With every session I watch my mentee grow

This is me and my mentee Sarah!

If there’s one thing 2020 has taught me, it’s that you can find strength and resilience in the most unexpected places, at the most expected times. My mentoring sessions with my mentee are the perfect example of this. Throughout this crazy past year where we’ve seen normal life turned upside down, I’ve watched my mentee demonstrate such resilience I wouldn’t have thought possible in someone her age. Over the course of our time together I’ve seen her grow in self-confidence and determination, developing a more positive outlook on life despite everything going on around her. For me too, our mentoring sessions have been a light in what has sometimes recently been quite a dark world – they’ve given me something really meaningful to focus on, and hope for the future. In this way, mentoring has benefitted us both beyond what I could ever have anticipated, and helped us both to be resilient when it’s been most needed. 

 

For young people, it’s fair to say it’s been a pretty tough time recently. For ten year olds, like my mentee, it’s been exceptionally hard, as they approach the end of primary school and the transition to secondary school, with even more uncertainty than ever. At the start of our mentoring we wrote a bucket-list of activities we wanted to do together. Unfortunately with the restrictions and lockdowns, we were only allowed to have phone sessions, or go on local walks.

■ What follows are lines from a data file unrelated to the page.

Predictions of a model fitted to DFT for possibly hypothetical materials

Calculations on a (110) slab of Cd2SnSiAs4 (I-4) with ML-r2SCAN+rVV10 yield a surface energy σ of 0.77 J/m2. Calculations on the (10-14) surface of Ca3P2 (R-3c) with ML-r2SCAN yield a surface energy σ of 0.75 J/m2. Calculations on a (20-1) slab of Y4MnN (yttrium manganese nitride) (C2/m) with ML-r2SCAN yield a surface energy σ of 1.00 J/m2. Calculations on a (110) slab of FeTi3P4 (iron titanium phosphide) (Pm-3m) with ML-r2SCAN yield a surface energy σ of 1.24 J/m2. With ML-r2SCAN, we obtain for a (115) slab of Sm2Ta3Rh15 intermetallic (P4/mmm) a surface energy σ of 2.18 J/m2. With ML-r2SCAN, we obtain for the (102) surface of RhPd6Au (P4/mmm) a surface energy σ of 1.63 J/m2. With ML-r2SCAN+rVV10, we obtain for a (110) slab of BaCdSb2 (barium cadmium antimonide) (I4/mmm) a surface energy σ of 0.63 J/m2. Calculations on the (21-31) surface of AgZn3GaS5 (R3m) with ML-r2SCAN yield a surface energy σ of 0.49 J/m2. Calculations on the (21-31) surface of YNi5 (P6/mmm) with ML-r2SCAN yield a surface energy σ of 2.18 J/m2. Calculations on a (10-14) slab of Ba4V2O9 (barium vanadium oxide) (P-3c1) with ML-r2SCAN yield a surface energy σ of 0.46 J/m2. With ML-r2SCAN, we obtain for a (001) slab of YSc3S6 (yttrium scandium sulfide) (P21/m) a surface energy σ of 0.76 J/m2. With ML-r2SCAN+D4, we obtain for a (021) slab of Rb4Ca3Zn6Se11 (rubidium calcium zinc selenide) (Cmcm) a surface energy σ of 0.45 J/m2. With ML-r2SCAN, we obtain for a (111) slab of Bi2MnGa intermetallic (Fm-3m) a surface energy σ of 0.33 J/m2. With ML-r2SCAN, we obtain for a (01-12) slab of Er5Al7B49Pt3 (P3m1) a surface energy σ of 2.15 J/m2. With ML-r2SCAN, we obtain for a (11-2) slab of PdMg5O6 (palladium magnesium oxide) (C2/m) a surface energy σ of 1.08 J/m2. Calculations on the (132) surface of Ni3Ge2 (Cmcm) with ML-r2SCAN+rVV10 yield a surface energy σ of 1.83 J/m2. Calculations on a (31-1) slab of Ta2Te2O11 (C2/m) with ML-r2SCAN+rVV10 yield a surface energy σ of 1.33 J/m2. Calculations on a (110) slab of UHg4O8 (uranium mercury oxide) (C2/c) with ML-r2SCAN yield a surface energy σ of 0.35 J/m2. Calculations on a (010) slab of Ca5(BO3)3F (Cm) with ML-r2SCAN yield a surface energy σ of 1.06 J/m2. With ML-r2SCAN, we obtain for the (111) surface of Fe2Co (Amm2) a surface energy σ of 2.76 J/m2. Calculations on a (301) slab of ScPd2Al4 intermetallic (I4/mmm) with ML-r2SCAN yield a surface energy σ of 1.55 J/m2. With ML-r2SCAN, we obtain for a (41-50) slab of Ca3Hg4 intermetallic (R-3) a surface energy σ of 0.66 J/m2. With ML-r2SCAN, we obtain for a (010) slab of La6Nb2Ga19Pd4 intermetallic (C2/m) a surface energy σ of 1.15 J/m2. Calculations on a (010) slab of Mg4ZrN4 (magnesium zirconium nitride) (P-1) with ML-r2SCAN+rVV10 yield a surface energy σ of 1.59 J/m2. Calculations on a (31-2) slab of Mg2Ba5 intermetallic (C2/c) with ML-r2SCAN yield a surface energy σ of 0.37 J/m2. Calculations on a (100) slab of Al2Sr5 intermetallic (C2/c) with ML-r2SCAN yield a surface energy σ of 0.49 J/m2. With ML-r2SCAN, we obtain for a (11-20) slab of Tm (P63/mmc) a surface energy σ of 1.17 J/m2. With ML-r2SCAN, we obtain for the (130) surface of YGeAs (Cmcm) a surface energy σ of 0.87 J/m2. With ML-r2SCAN+rVV10, we obtain for a (10-1) slab of AuAlSe2 (gold aluminum selenide) (P21/m) a surface energy σ of 0.29 J/m2. Calculations on a (001) slab of Nd2Tb4O9 (neodymium terbium oxide) (Pm) with ML-r2SCAN yield a surface energy σ of 1.15 J/m2. With ML-r2SCAN, we obtain for a (001) slab of TlAgHg14S16 (thallium silver mercury sulfide) (P-4m2) a surface energy σ of 0.19 J/m2. Calculations on a (100) slab of Pd2Cu11Zn7 intermetallic (P4/mmm) with ML-r2SCAN yield a surface energy σ of 1.51 J/m2.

# Properties predicted by machine learning for known or invented materials (not calculations)

Crystal, Symmetry, Theory, Remark, Predicted band gap [eV]
Ca15NiIr4O24, "C2, no. 5", ML-HSE, -, 1.07
CaSnO3, R3c, ML-PBE0, -, 4.90
Ba2GeF8, C2/m, ML-HSE, -, 7.84
CaBi2C4N4O6, "P-1, no. 2", an ML model of an optimally tuned hybrid with spin-orbit coupling, -, 4.50
Hf3Tl6InI12Br8Cl, "C2, no. 5", ML-HSE, -, 3.16
Sr8Li7Be2P9, "P42nm, no. 102", ML-HSE, -, 1.66
AlGe2SeCl5, P1, ML-HSE, -, 3.67
Sn3O2Br2, "P21/m, no. 11", ML-HSE, -, 2.26
KGeF5, "Imma, no. 74", ML-HSE, -, 7.93
CuCd2BO4, "I-42m, no. 121", ML-HSE, -, 0.82
PbSm2ZrO7, "P-4m2, no. 115", ML-HSE, 4f levels left out, 3.12
Rb3KPa2Se6, "C2/m, no. 12", ML-HSE, -, 2.45
Al2BeSiTe4, I-4, ML-DD-r2SCANH with spin-orbit coupling, -, 1.63
InTaSe4, "C2/m, no. 12", ML-HSE, -, 0.08
La2TbTiO6, "P-62m, no. 189", ML-HSE, 4f levels left out, 1.96
Cs2LiBiCl6, "Fm-3m, no. 225", ML-HSE, -, 4.53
formula	symmetry	system	theory	remark	result
GeNiSe4 in bilayer form	-	-	ML-r2SCAN+rVV10	this method failed a lab check	W_sep 0.345 J/m^2
Ba4La6Pd5Pt6Sb	No. 7	-	ML-r2SCAN+rVV10	-	predicted bandgap energy 0.00 eV
HfN6Sc2Ti3 (001)	No. 107	-	ML-r2SCAN	-	γ_surf 1.41 J/m^2
bilayer Nb2Se6I	-	-	ML-r2SCAN+rVV10	this method failed a lab check	W_sep 0.294 J/m^2
zinc telluride (ZnTe)	No. 156	antisite Te on the Zn sublattice	ML-DD-RSH-CAM	further charges may be stable	transition level ε(0/-) measured from the VBM 1.54 eV
Cu6F12P	No. 148	-	ML-r2SCAN	-	predicted bandgap energy 0.00 eV
CsFSe2Th	No. 6	F diffusing interstitially, ion charge: -1, path: the easiest	ML-HSE06 on a learned potential's paths	-	migration energy 0.46 eV
bilayer ThPtTe	-	-	ML-r2SCAN+rVV10	this method failed a lab check	W_sep 0.361 J/m^2
P4mm PbTiO3(100) on I23 Bi12GeO20(110)	-	-	ML-r2SCAN+rVV10	this method failed a lab check	ideal work of separation 1.23 J/m^2
monolayer WSe2 on an Au(100) electrode	-	-	ML-r2SCAN+rVV10 with HSE06 band edges	this method failed a lab check	electron injection barrier 0.93 eV
Cs3RhH6	Fm-3m	-	ML-r2SCAN	-	E_form -0.40 eV/atom
amorphous 56.5HfO2·34.8SrO·8.7Ta2O5	-	-	ML-r2SCAN+rVV10	a learned potential made the glass	gravimetric density 7.54 g cm⁻³
amorphous Al72Si28 oxide	-	-	ML-r2SCAN with HSE06's shift	a learned potential made the glass; this method failed a lab check	predicted Eg (Tauc) 5.92 eV
OS2SeZr2	No. 9	-	ML-r2SCAN and r2SCAN+rVV10	-	static k value 20.5
Co2FeRhSe6 (01-12)	No. 146	-	ML-r2SCAN	-	adsorption energy E_ads of O at the r2SCAN level 1.57 eV
amorphous B61N23Si16 oxide	-	-	ML-r2SCAN+rVV10	a learned potential made the glass	gravimetric density 2.37 g cm⁻³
## Rh5SnSi [P4/mmm], (100)-oriented surface
ML-r2SCAN meta-GGA results
work function: 4.53 eV

## double-layer SrI2
ML-r2SCAN+rVV10 results
remark: this method failed a lab check
work of separation: 0.180 J/m²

Estimates, from a fitted model

For each compound: ML-estimated electrical resistivity ρ [μΩ·cm]; ML-estimated coefficient of thermal conductivity [W m⁻¹ K⁻¹]
Hf₃Si | 120 5.6
CoCuTe2 | 81 11.0
Mo0.61Pd0.39 | 24.6 35.1
La2Co17 | 52 16.7
As₆Ca₃Mo₈P₈ | 132 7.3
NdAl₁.₆Si₀.₄ | 70 13.5
GePd₂ | 27.7 28.2
CeNiP₃ | 200 3.29
N₂TaZr | 43.3 30.9
Au5ZnSb | 30.5 24.6
ErW₃ | 33.0 27.7
AuVZr | 76 7.3
Y3AlN | 42.2 21.3
Co₂LuSn | 46.3 20.6
Mn₀.₀₁₀₈Co₁.₀₆₉₂Ge (P2₁3, #198) | 126 2.65
I4/mmm LuFe2CB2 | 88 15.3
SrAl₄Ir₁.₉₅P₀.₀₅ (P4/ncc, #130) | 59 15.9
CaSiZn | 85 4.09
Re0.04Pt0.96 | 18.5 41.4
PrP2Ru2 | 99 11.7
Ce3In0.95Ga0.05C0.934N0.025 | 173 1.50
Os₂P₂Sr | 56 18.8
CrHoP₂ | 147 5.2
BaPrSi | 246 1.92
As₃Pr₂ | 204 1.73
AuGe₂ | 43.0 18.4
CuGeHo | 67 7.2
Ga₂Mo₂Si | 98 9.0
WCa4Ni2N4 | 68 8.3
Ce₃In₀.₄La₀.₆O₀.₈₇ | 94 5.3
CaFe₂As₁.₀₃P₀.₉₇ | 138 3.78
CeGa₃Ni (I4mm, #107) | 55 15.8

Estimates from a network trained on simulations for possibly hypothetical materials (not calculations)

AlZn10CuSi12 (space group P2/m) by ML-r²SCAN -> rms band velocity at the Fermi level 7.70 ×10⁵ m/s
YVRu₆ (space group P4/mmm) by ML-r²SCAN -> rms band velocity at the Fermi level 3.69 ×10⁵ m/s
LuZnGa (space group Cmcm) by ML-r²SCAN -> rms band velocity at the Fermi level 6.26 ×10⁵ m/s
DyLu3Mn12Si4 (space group Fmm2) by ML-r²SCAN -> rms band velocity at the Fermi level 1.37 ×10⁵ m/s
Co₇ZnCa₄ (space group P3̄m1) by ML-r²SCAN -> rms band velocity at the Fermi level 3.72 ×10⁵ m/s
Sr₄Ti₅Pt₄Au (space group P2₁/m) by ML-r²SCAN -> rms band velocity at the Fermi level 2.06 ×10⁵ m/s
MgAg2Zn (space group P4/mmm) by ML-r²SCAN -> rms band velocity at the Fermi level 13.8 ×10⁵ m/s
Pt₄RhAg₃ (space group P4/mmm) by ML-r²SCAN -> rms band velocity at the Fermi level 5.60 ×10⁵ m/s
Be₅Ag₂Ru₃S₁₀ (space group Pmma) by ML-r²SCAN+rVV10 -> rms band velocity at the Fermi level 2.43 ×10⁵ m/s
MgLaCu₂O₅ (space group P4/mmm) by ML-r²SCAN -> rms band velocity at the Fermi level 4.75 ×10⁵ m/s
Sc₆B₃O (space group P2₁/m) by ML-r²SCAN -> rms band velocity at the Fermi level 1.60 ×10⁵ m/s
Fe₃Si₃Tc₆Te₄Pt₆ (space group P4̄2m) by ML-r²SCAN -> rms band velocity at the Fermi level 2.10 ×10⁵ m/s
La₂SeP₄ (space group P2₁/m) by ML-r²SCAN -> rms band velocity at the Fermi level 4.01 ×10⁵ m/s
Ir₂Cu₉ (space group Pm) by ML-r²SCAN -> rms band velocity at the Fermi level 4.28 ×10⁵ m/s
NbFeBi14 (space group P4/mmm) by ML-r²SCAN -> rms band velocity at the Fermi level 4.75 ×10⁵ m/s
La₂PdRh₅ (space group Cmcm) by ML-r²SCAN -> rms band velocity at the Fermi level 3.10 ×10⁵ m/s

# Surrogate-model predictions for known or invented materials (not calculations)

ML-r2SCAN meta-GGA predicts that Hf4Cd2S in P-62m has a characteristic Debye temperature Θ of 259 K.

ML-r2SCAN meta-GGA predicts that palladium(II) selenide (PdSe) in P42/mmc has a characteristic Debye temperature Θ of 175 K.

ML-r2SCAN meta-GGA gives NiPt5Ga2 in Pbam a characteristic Debye temperature Θ of 302 K.

ML-r2SCAN meta-GGA predicts that YSc3Ir2 in Pmc21 has a characteristic Debye temperature Θ of 190 K.

ML-r2SCAN+rVV10 predicts that Y5RhS4 in P2/m has a characteristic Debye temperature Θ of 360 K.

ML-r2SCAN+U predicts that Ca2CrTaO6 in P21/c has a characteristic Debye temperature Θ of 625 K.

ML-r2SCAN meta-GGA predicts that Dy3Ho2Ag5Ge5 in I-4 has a characteristic Debye temperature Θ of 275 K.

ML-r2SCAN meta-GGA gives Zn6Bi2P in Fm-3m a characteristic Debye temperature Θ of 143 K.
At the ML-DFT-r2SCAN level, the neutral O vacancy (V_{O}) in O5 P1 Ta1 (Cc, No. 9) (O-rich) shows a defect formation energy of 4.72 eV.
At the ML-r²SCAN+rVV10 with HSE06 band edges level, orthorhombic MgGeN2(010) on top of aragonite-type LaBO3(101) shows a valence band lineup (MgGeN2 measured from LaBO3) of 1.72 eV.
At the ML-DFT-r2SCAN level, Co1 La6 Ni2 (P2_1/c, No. 14) shows an intraband plasma frequency of 1.90 eV.
At the ML-DFT-HSE06 level, amorphous Sb29Ga8Si6Se57 (remark: a learned potential made the glass) shows a predicted band gap excluding tail states of 2.02 eV.
At the ML-r²SCAN+rVV10 with HSE06 band edges level, tetragonal GeO2(100) on top of tetragonal CuGaS2(101) shows a valence band lineup (GeO2 measured from CuGaS2) of -3.13 eV.
According to ML-r²SCAN with HSE06 band edges, Al at the Si position (Al_{Si}) in Ba2 O4 Si1 (Pnma, No. 62) (remark: further charges may be stable) has a (0/1−) level relative to the valence band maximum of 1.21 eV.
According to ML-r²SCAN+rVV10, the neutral Ag vacancy (V_{Ag}) in Ag1 In1 S1 Se1 (I2_12_12_1, No. 24) (Ag-rich) has a defect formation energy of 0.80 eV.
At the ML-DFT-r2SCAN level, Mg1 S1 Se1 Zn1 (P3m1, No. 156) shows an electronic dielectric constant of 4.90.
According to ML-DFT-r2SCAN, In2 Li4 Ta1(0001) surface (R-3m, No. 166) has an E_surf of 0.52 J/m2.
According to ML-DFT-r2SCAN, B3 Mo8 (P4, No. 75) has an intraband plasma frequency of 3.42 eV.
According to ML-r²SCAN+rVV10, As1 F9 Xe2 (Cc, No. 9) has an effective mass of a hole (m*h) of 14.7 mₑ.
According to ML-RPBE, the (100) surface of VPt2Zn (P4/mmm) has a CO adsorption energy (RPBE) of -1.35 eV.
According to ML-DFT-r2SCAN, N2 O5 Ti4 (P1, No. 1) has an effective mass of a hole (m*h) of 3.10 mₑ.
At the ML-r²SCAN+rVV10 level, melt-quenched amorphous Te-Ge-Sb-Se (25 at.% Ge, 23 at.% Sb and 21 at.% Se, balance Te) (remark: a learned potential made the glass) shows a Young's modulus of 23.8 GPa.
According to ML-r²SCAN+rVV10, the fcc Pt(100)/hexagonal ZrB2(0001) interface (remark: this method failed a lab check) has a work of separation per unit area of 6.41 J/m2.
According to ML-DFT-r2SCAN, Ni1 Sn1(10-12) surface (P6_3/mmc, No. 194) has an E_surf of 1.38 J/m2.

Despite these limitations, my mentee has always been imaginative and enthusiastic about our sessions. We’ve thought up creative games and challenges to do together over the phone, which we’ve carried over into our in-person sessions – most of them made up by her, with the rules often bending in her favour!

 

Our first face-to-face session after lockdown lifted made me realise just how resilient she had been. She was keen to tell me about all the things she had come up with to help her when she felt stressed or overwhelmed. Some we had spoken about on the phone, like making up stories and arts and crafts, but others – like doodling – she had thought up herself and wanted to show me as she thought it could help me too. Trying to turn negative things into positive opportunities is something we’ve discussed a lot in our sessions, and she was proud that she had an example to show me that she had made up. We spent the majority of that session sat in the park doodling in our scrapbook – both feeling much better because of it. Since then, we always play some sort of make-believe game in our sessions, often involving us making up a story with multiple characters which we write down in our scrapbook. The stories are a fun distraction, and my mentee does the impersonations and acts out every character. Her impersonation of Boris Johnson in particular is uncanny and has had me in hysterics.

 

 

 

With every session I’ve seen my mentee grow, and she shows me how resilience can take many forms – from something small, like doodling or writing stories, to something bigger, like her increasingly optimistic outlook. For me, mentoring has helped me appreciate the importance of little things, and how powerful a tool creativity can be in difficult times. Her imagination constantly inspires me, often makes me laugh so much I cry, and helps me put things in perspective when things have seemed overwhelming. In this way, our mentoring sessions have made us both more resilient, and been a lot of fun too along the way.